• Exercise aim
Go to the line containing "splitting | 356 | - |" in the records below and print it and every following line exactly, on through the line containing "splitting | 1000 | - |", then stop.

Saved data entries
| Crystal | Symmetry | Case | Functional | Remark | Maximum zone-center phonon frequency (no LO-TO splitting) [cm^-1] | measured |
|---|---|---|---|---|---|---|
| trigonal ordered In₀.₅Al₀.₅P | P3m1, No. 156 | - | GFN1-xTB (tight binding) | without LO-TO splitting | 372 | - |
| L12 Cu₃Pt | - | +0.75% biaxial strain parallel to (111) | SevenNet-l3i5 (machine-learned potential) | without LO-TO splitting | 220 | - |
| ZB InP | - | at 4 GPa | LDA | without LO-TO splitting | 323 | InP (zincblende, F-43m) at ambient pressure: highest zone-centre phonon 308.2 cm⁻¹ (4.2 K, quoted from earlier work) |
| fluorite-type H₂La | Fm3̄m, No. 225 | +1% biaxial strain parallel to (001) | PBEsol | without LO-TO splitting | 956 | - |
| hexagonal ordered Mg₀.₅Zn₀.₅O | P6̄m2, No. 187 | -2% biaxial strain parallel to (0001) | PBEsol | without LO-TO splitting | 564 | - |
| B3 BeSe | - | at 8 GPa | PET-OMAD-S (machine-learned potential) | without LO-TO splitting | 575 | BeSe (F-43m): highest zone-centre phonon 501 cm⁻¹ (film, Raman scattering) |
| orthorhombic Pd₂V | Immm, No. 71 | - | PET-OMAD-S (machine-learned potential) | without LO-TO splitting | 234 | - |
| Heusler LiPd2Ge | Fm-3m | -3% uniaxial strain along [001], other dimensions held | PET-MAD-S 1.6 (machine-learned potential) | without LO-TO splitting | 418 | - |
| B2 LiMg | Pm3̄m, No. 221 | - | PET-OMAD-S (machine-learned potential) | without LO-TO splitting | 322 | - |
| tetragonal O₄PY | I4₁/amd, No. 141 | in the unit cell of YVO₄ | PBE | without LO-TO splitting | 940 | unstrained O4PY (I41/amd): highest zone-centre phonon 1058 cm⁻¹ (Raman) |
| trigonal GaIn₂P₃ | P3m1, No. 156 | - | PBEsol | without LO-TO splitting | 356 | - |
| rhombohedral AsBInN | R3m, No. 160 | in the unit cell of InBNP | PBEsol | without LO-TO splitting | 1000 | - |
| t-O₂Zr | - | +2% biaxial strain parallel to (001) | PBEsol | without LO-TO splitting | 629 | unstrained O2Zr (tetragonal, P42/nmc): highest zone-centre phonon 648 cm⁻¹ (powder, Raman spectroscopy) |
| pyrite-type AuSb₂ | - | - | PET-OMAD-S (machine-learned potential) | without LO-TO splitting | 158 | - |
| W3Nb2 | I4/mmm | - | r²SCAN | without LO-TO splitting | 254 | - |
| cubic AlRuTiW | F4̄3m, No. 216 | - | PET-OMAD-S (machine-learned potential) | without LO-TO splitting | 331 | - |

• Written response
| trigonal GaIn₂P₃ | P3m1, No. 156 | - | PBEsol | without LO-TO splitting | 356 | - |
| rhombohedral AsBInN | R3m, No. 160 | in the unit cell of InBNP | PBEsol | without LO-TO splitting | 1000 | - |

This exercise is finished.